Richard Hell's time in Television ended in 1975 after some disagreements with Tom Verlaine. A 1974 film shows them in rehearsal. Television were one of the first rock bands to play at CBGB's and there's a recording of them from 1974 performing Blank Generation that Hell himself would release three years later with his band the Voidoids.
Next stop for Richard Hell was the formation of The Heartbreakers with former New York Dolls Johnny Thunders and drummer Jerry Nolan. Strangely enough they had quit the Dolls in the same week that Hell quit Television. So at the end May 1975 they performed their first gig as a band at a club called The Coventry in Queens. By December it was all over as the band (now with Walter Lure added on guitar) basically up and left as they reacted to Hell trying to impose direction on the band. There's a pretty rough film from August 1975 of The Heartbreakers playing live that's worth checking out (Here). There's also footage of them performing Chinese Rocks as well, also from 1975. They were also performing Hell's songs like Blank Generation and Love Comes In Spurts (and their song One Track Mind sounds suspiciously like the Hell composition). There's a Demo floating around called The Yonkers Demos that are listed as 1976 but Hell was out of the band at the time and so it can't be from then but The Heartbreakers were in the studio in January 1976 so at least three songs do not feature Hell on the Bass but Billy Rath. Anyway, Click Here to have a listen.

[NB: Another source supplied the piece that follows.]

DFT (r2SCAN) run on Rh2CoTi3 (P4/mmm) finished: nearest neighbours (Ti–Co) = 2.60 Å, nearest neighbours (Ti–Rh) = 2.66 Å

The came a new band. For guitarists, Hell found Robert Quine and Ivan Julian—Quine had worked in a bookstore with Hell, and Julian responded to an advertisement in the The Village Voice. They lifted drummer Marc Bell (who would go on to become Marky Ramone) from Wayne County and the Electric Chairs. The band was named "the Voidoids" after a novel Hell had been writing.
Blank Generation finally got released in 1976 by Ork Records as the Blank Generation EP (featuring Another World and You Gotta Lose) but when it was released in the UK as a Limited Edition (5,000) by Stiff Records (BUY 7) Another World was the A-Side and Blank Generation the B-Side.
This lead to the deal with Sire Records and the re-release of Blank Generation as a single backed by Love Comes In Spurts and the Blank Generation album in September 1977.
Destiny Street was their only other album, released in 1982 but inbetween there was this classic single released on Radar Records in 1978.
In 2009, Hell gave his blessing to the public access program Pancake Mountain to create an animated music video for "The Kid with the Replaceable Head". It was the Voidoids first and only official music video.